Dawn Landes, “The Mill Mother’s Lament”

Chapel Hill singer/songwriter Landes’ latest album is an audacious undertaking, a reimagined version of material from singer/author Jerry Silverman’s seminal 1971 work The Liberated Woman’s Songbook, a collection of folk songs. Among the songs is 1929’s “The Mill Mother’s Lament,” a labor-union classic that Ella May Wiggins wrote the year she was murdered during a mill strike.

Beyoncé, “Texas Hold ’Em”

Queen Bey almost broke the internet by announcing her country album Cowboy Carter in a Super Bowl commercial in March. The album’s opening salvo — which was nominated for three Grammys this year — was its first single, “Texas Hold ’Em,” with a rippling banjo riff by Greensboro native Rhiannon Giddens on prominent display.

JPhono1, “Goldtop”

Carrboro’s John Harrison might be the Triangle’s most prolific musician and artist — 2024’s Beyond Provisional makes nine albums he’s released in less than five years (and he somehow finds time to paint, too). From that album, “Goldtop” pairs a sharp hook with a pulverizing drone to make pure psychedelic-rock goodness.

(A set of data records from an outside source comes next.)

1. Rb2PdHg2Cl8 [C2/m], +0.75% shear strain between [010] and [001]: r2SCAN+SOC elastic strain energy 0.022 meV/atom, σ$_{shear}$ 0.025 GPa
2. monoclinic Li$_{2}$Mg$_{2}$TlGaO$_{6}$ [C2], +1.5% biaxial strain in the (001) plane: r2SCAN meta-GGA elastic strain energy 4.044 meV/atom, average in-plane stress (σ$_{xx}$ + σ$_{yy}$)/2 (tensile > 0) 4.253 GPa
3. tetragonal SrLa$_{2}$S$_{2}$F$_{4}$ [I4/mmm], +1% biaxial strain in the (001) plane, other dimensions held: PET-MAD-S 1.6 (machine-learned potential) elastic strain energy 2.274 meV/atom, average in-plane stress (σ$_{xx}$ + σ$_{yy}$)/2 (tensile > 0) 1.964 GPa
4. wurtzite AlN [P63mc], -0.5% uniaxial strain along [0001]: DFT-LDA elastic strain energy 0.259 meV/atom, applied uniaxial stress (σ > 0 for tension) -1.638 GPa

PBEsol predicts that Tl3Cu5O4 (space group C2) has an average first-shell bond length around the Tl site of 2.675 Å.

Simulation summary

| formula | space group | theory | remark | mixing energy relative to Pd and Pt in the Fm3̄m structure [meV atom⁻¹] |
|---|---|---|---|---|
| L12 Pd₃Pt | Pm3̄m | DFT-r2SCAN | doubtful | -23.84 |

Bill Moore, “Just a Couple of Blueberries”

New Piedmont Style is Chapel Hill native Moore’s first album, and it sounds like it was made by an artist at the height of the late-1950s folk revival. But Moore was still a teenager when he wrote and recorded this thoroughly convincing set of old-time Piedmont blues, inspired by the likes of Blind Boy Fuller and Charlie Poole. The music lives on. 

Dex Romweber, “Good Thing Goin’”

Local legend Romweber’s death from cardiac causes at age 57 rocked Chapel Hill this past February, with tributes pouring in from all over the world. As shown by his final album, 2023’s Good Thing Goin’, he was never better than at the end. The title track sets his overpowering yowl to an epic full-band arrangement.

Rapsody, “3:AM”

Snow Hill native Rapsody marked 2024 with another widely acclaimed album, her fourth full-length LP, Please Don’t Cry. Its Grammy-nominated single “3:AM” sports a jazzy feel, accentuated by a cameo from Erykah Badu on the call and response. 

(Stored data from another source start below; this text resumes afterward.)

First-principles data

We ran DFT (r2SCAN) on HfFeH3 (space group Cmcm) and found that its mean Bader basin volume (Hf) is 12.1 Å³, its mean Bader basin volume (Fe) is 12.4 Å³ and its mean Bader basin volume (H) is 4.8 Å³.
We ran DFT (r2SCAN) on RbIF8 (space group P4/nmm) and found that its mean Bader basin volume (Rb) is 25.3 Å³, its mean Bader basin volume (I) is 7.5 Å³ and its mean Bader basin volume (F) is 13.8 Å³.
When Y2Cu2O5 (space group C2/m) is calculated with r2SCAN+U, the mean Bader basin volume (Y) is 12.1 Å³, the mean Bader basin volume (Cu) is 11.2 Å³ and the mean Bader basin volume (O) is 12.6 Å³.
When PdAg12Au3 (space group P4/mmm) is calculated with DFT (r2SCAN), the mean Bader basin volume (Pd) is 17.4 Å³, the mean Bader basin volume (Ag) is 16.4 Å³ and the mean Bader basin volume (Au) is 19.8 Å³.
We ran r2SCAN+rVV10 on Rb2BaMgBr6 (space group P21/c) and found that its mean Bader basin volume (Rb) is 29.3 Å³, its mean Bader basin volume (Ba) is 27.7 Å³, its mean Bader basin volume (Mg) is 6.0 Å³ and its mean Bader basin volume (Br) is 42.9 Å³.
We ran DFT (r2SCAN) on CrBON (space group Pmc21) and found that its mean Bader basin volume (Cr) is 10.6 Å³, its mean Bader basin volume (B) is 1.5 Å³, its mean Bader basin volume (O) is 10.3 Å³ and its mean Bader basin volume (N) is 10.9 Å³.
When Ba2ZnBiAs (space group P21/m) is calculated with r2SCAN+rVV10, the mean Bader basin volume (Ba) is 31.0 Å³, the mean Bader basin volume (Zn) is 22.2 Å³, the mean Bader basin volume (Bi) is 54.2 Å³ and the mean Bader basin volume (As) is 39.3 Å³.
We ran r2SCAN+rVV10 on CsHg5Cl11 (space group C2/m) and found that its mean Bader basin volume (Cs) is 35.1 Å³, its mean Bader basin volume (Hg) is 22.1 Å³ and its mean Bader basin volume (Cl) is 29.3 Å³.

The Old Ceremony, “Earthbound”

Durham’s The Old Ceremony has always put forth an elegant sense of mystery, which befits their name (from the 1974 Leonard Cohen album titled New Skin for the Old Ceremony). Their seventh album, Earthbound, might be the group’s best yet, especially the title track’s cool vibraphone riff.

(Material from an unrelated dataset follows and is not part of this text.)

DFT results

compound; space group; method; remark; result
monoclinic Ag2ZnSnS3Te; #8; HSE06; doubtful; hole eff. mass (directional harmonic avg.) 0.381 m_0
MgVI4; R-3m; PBEsol; doubtful: it includes the strain energy of another functional's geometry; formation energy -0.98 eV per atom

Cashavelly, “More Than God”

Even as Cashavelly Morrison has shortened her moniker, her music has broadened from Americana into something larger, grander and more conceptual. “More Than God” is the kickoff track to Meditation Through Gunfire, the second-ever release on UNC School of the Arts’ new record label, UNCSA Media, in Cashavelly’s hometown of Winston-Salem.

Katharine Whalen’s Jazz Squad “Let’s Get Lost”

From Efland, Katharine Whalen first gained notice in the mid-1990s as the banjo player and marvelous singing voice in local hitmakers Squirrel Nut Zippers. Three decades later, she’s still making music that’s as charming as ever. “Let’s Get Lost” is the title song to her latest album as Jazz Squad, Let’s Get Lost: Songs Chet Sang, an homage to the late great jazz trumpeter Chet Baker.